According to the extract on discriminant functions, how many variables and how many classes does the picture introduced under "Slide 28:" have?

# EXTRACT PROVIDED
╔══

And it’s somewhat complex. (We should go over this in great detail. Excruciating detail, please.) I have a feeling that’s a hint not to go into it in great detail. Anyway, this is just a generalization of the formula we had for a single variable. This is called a covariance matrix, and if you stare at this formula, and you stare at the previous formula, you will see that they’re somewhat similar, especially if you know a bit of vector algebra. If you go through the simplifications, if you know your linear algebra, you can go through and do the cancellation similar to what we did before, you can get the discriminant function which is given over here.

\[\delta_k(x)=\underbrace{x^T\Sigma^{-1}\mu_k}_{x\textit{ coefficient}}-\underbrace{\frac{1}{2}\mu_k^T\Sigma^{-1}\mu_k+\text{log}\pi_k}_{\textit{constant term}}\]

And it looks complex, but important thing to note is that it’s, again, linear in \(x\). Here’s \(x\) alone multiplied by a coefficient vector, and these are all just constants. So this, again, is a linear function. If the math’s beyond you, don’t let it bother you. This is a linear function, and we’ll make that more clear a little bit later on, as well, that this is a linear function. In fact, we make it clear right here. It might look complex, but this can just be written in this form over here.

\[\delta_k(x)=c_{k0}+c_{k1}x_1+c_{k2}x_2+\dotsb+c_{kp}x_{p}\]

It’s a linear function. So the \(c_{k0}\)– so this is a function for class \(k\)– \(c_{k0}\) is built up of all these pieces over here. And then each of the coefficients of \(x_1\), \(x_2\), up to \(x_p\) come from this part over here. Remember, \(x\) is a vector in this case. And so you can expand this expression and get this term over here. And I think I forgot to mention it before. What the idea of the discriminant function is, you compute one of these for each of the classes, and then you classify it to the class for which it’s largest. You pick the discriminant function that’s largest.

Slide 28:

Hastie: Well, we can draw other nice pictures for discriminant analysis similar to the one-dimensional picture we drew before. So here, we’ve got two variables and three classes.

Discriminant With 3 Classes

Figure 4.13– \(p=2\) and \(K=3\) classes, where \(\pi_1=\pi_2=\pi_3=\frac{1}{3}\)

╚══

# RECORDS
╔══

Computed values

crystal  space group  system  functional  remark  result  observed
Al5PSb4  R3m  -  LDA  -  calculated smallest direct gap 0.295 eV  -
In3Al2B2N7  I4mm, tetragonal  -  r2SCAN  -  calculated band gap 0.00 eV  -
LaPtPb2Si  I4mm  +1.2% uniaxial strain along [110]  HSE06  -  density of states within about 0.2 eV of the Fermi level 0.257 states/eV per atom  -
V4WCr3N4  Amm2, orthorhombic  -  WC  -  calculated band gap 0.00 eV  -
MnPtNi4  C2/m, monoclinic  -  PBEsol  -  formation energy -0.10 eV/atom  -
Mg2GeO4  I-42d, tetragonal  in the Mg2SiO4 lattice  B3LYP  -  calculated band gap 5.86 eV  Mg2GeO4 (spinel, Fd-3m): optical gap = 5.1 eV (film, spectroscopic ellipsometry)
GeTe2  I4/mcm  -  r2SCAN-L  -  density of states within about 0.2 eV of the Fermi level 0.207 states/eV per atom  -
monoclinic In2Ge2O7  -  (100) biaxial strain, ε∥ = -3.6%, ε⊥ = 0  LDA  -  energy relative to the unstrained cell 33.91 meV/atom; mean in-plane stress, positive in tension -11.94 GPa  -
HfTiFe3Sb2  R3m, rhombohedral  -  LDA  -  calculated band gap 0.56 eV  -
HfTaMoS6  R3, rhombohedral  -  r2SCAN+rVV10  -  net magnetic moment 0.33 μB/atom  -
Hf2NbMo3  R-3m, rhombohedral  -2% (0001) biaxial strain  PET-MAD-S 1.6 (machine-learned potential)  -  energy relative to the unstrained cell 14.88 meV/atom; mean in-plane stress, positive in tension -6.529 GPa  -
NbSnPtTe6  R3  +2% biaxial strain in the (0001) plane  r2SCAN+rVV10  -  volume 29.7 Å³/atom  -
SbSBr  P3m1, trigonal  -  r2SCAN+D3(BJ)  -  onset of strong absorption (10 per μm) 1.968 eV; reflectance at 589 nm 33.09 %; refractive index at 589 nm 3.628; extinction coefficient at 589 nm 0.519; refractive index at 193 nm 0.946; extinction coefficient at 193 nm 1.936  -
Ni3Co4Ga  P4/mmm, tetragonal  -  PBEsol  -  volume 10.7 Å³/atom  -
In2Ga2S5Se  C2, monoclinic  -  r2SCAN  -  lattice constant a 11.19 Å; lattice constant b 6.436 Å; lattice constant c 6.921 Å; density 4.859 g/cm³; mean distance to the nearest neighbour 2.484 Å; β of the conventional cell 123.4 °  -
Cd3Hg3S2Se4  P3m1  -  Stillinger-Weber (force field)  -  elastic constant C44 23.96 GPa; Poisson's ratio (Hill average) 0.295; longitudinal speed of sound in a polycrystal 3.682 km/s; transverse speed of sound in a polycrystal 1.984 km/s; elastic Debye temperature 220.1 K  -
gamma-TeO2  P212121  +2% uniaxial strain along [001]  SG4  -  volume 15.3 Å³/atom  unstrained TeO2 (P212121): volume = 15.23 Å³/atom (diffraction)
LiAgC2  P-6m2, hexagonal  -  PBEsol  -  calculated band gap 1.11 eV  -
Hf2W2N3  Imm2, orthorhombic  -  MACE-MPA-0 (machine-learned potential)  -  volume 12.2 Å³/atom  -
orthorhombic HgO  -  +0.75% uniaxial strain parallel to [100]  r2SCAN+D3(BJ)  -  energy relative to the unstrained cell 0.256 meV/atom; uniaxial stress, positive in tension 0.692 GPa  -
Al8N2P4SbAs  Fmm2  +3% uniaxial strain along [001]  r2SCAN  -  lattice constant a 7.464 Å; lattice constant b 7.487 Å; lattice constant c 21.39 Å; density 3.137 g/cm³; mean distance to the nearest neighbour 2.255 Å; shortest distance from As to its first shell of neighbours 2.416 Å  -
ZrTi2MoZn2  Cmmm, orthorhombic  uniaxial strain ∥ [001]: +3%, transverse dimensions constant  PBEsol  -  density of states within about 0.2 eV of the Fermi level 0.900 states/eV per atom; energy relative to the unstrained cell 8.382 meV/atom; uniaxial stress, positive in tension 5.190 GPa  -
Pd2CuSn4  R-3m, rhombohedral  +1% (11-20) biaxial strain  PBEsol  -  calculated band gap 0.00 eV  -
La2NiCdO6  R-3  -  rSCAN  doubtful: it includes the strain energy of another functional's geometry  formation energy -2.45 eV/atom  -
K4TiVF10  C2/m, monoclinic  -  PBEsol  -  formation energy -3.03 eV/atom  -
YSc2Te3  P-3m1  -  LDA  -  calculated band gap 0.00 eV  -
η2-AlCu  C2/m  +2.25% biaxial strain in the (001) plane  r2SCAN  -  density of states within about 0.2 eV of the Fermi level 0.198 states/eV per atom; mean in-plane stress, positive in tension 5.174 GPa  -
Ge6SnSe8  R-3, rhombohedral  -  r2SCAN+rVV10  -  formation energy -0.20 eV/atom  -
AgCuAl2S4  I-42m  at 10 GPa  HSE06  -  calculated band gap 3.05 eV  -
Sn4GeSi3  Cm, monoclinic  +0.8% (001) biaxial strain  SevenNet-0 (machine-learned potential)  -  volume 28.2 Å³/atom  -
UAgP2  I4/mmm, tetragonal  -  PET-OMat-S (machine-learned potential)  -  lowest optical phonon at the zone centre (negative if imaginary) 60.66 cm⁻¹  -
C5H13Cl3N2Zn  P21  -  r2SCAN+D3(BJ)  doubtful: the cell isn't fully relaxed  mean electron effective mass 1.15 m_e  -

╚══

# SOLUTION TO THIS EXERCISE
Two variables and three classes.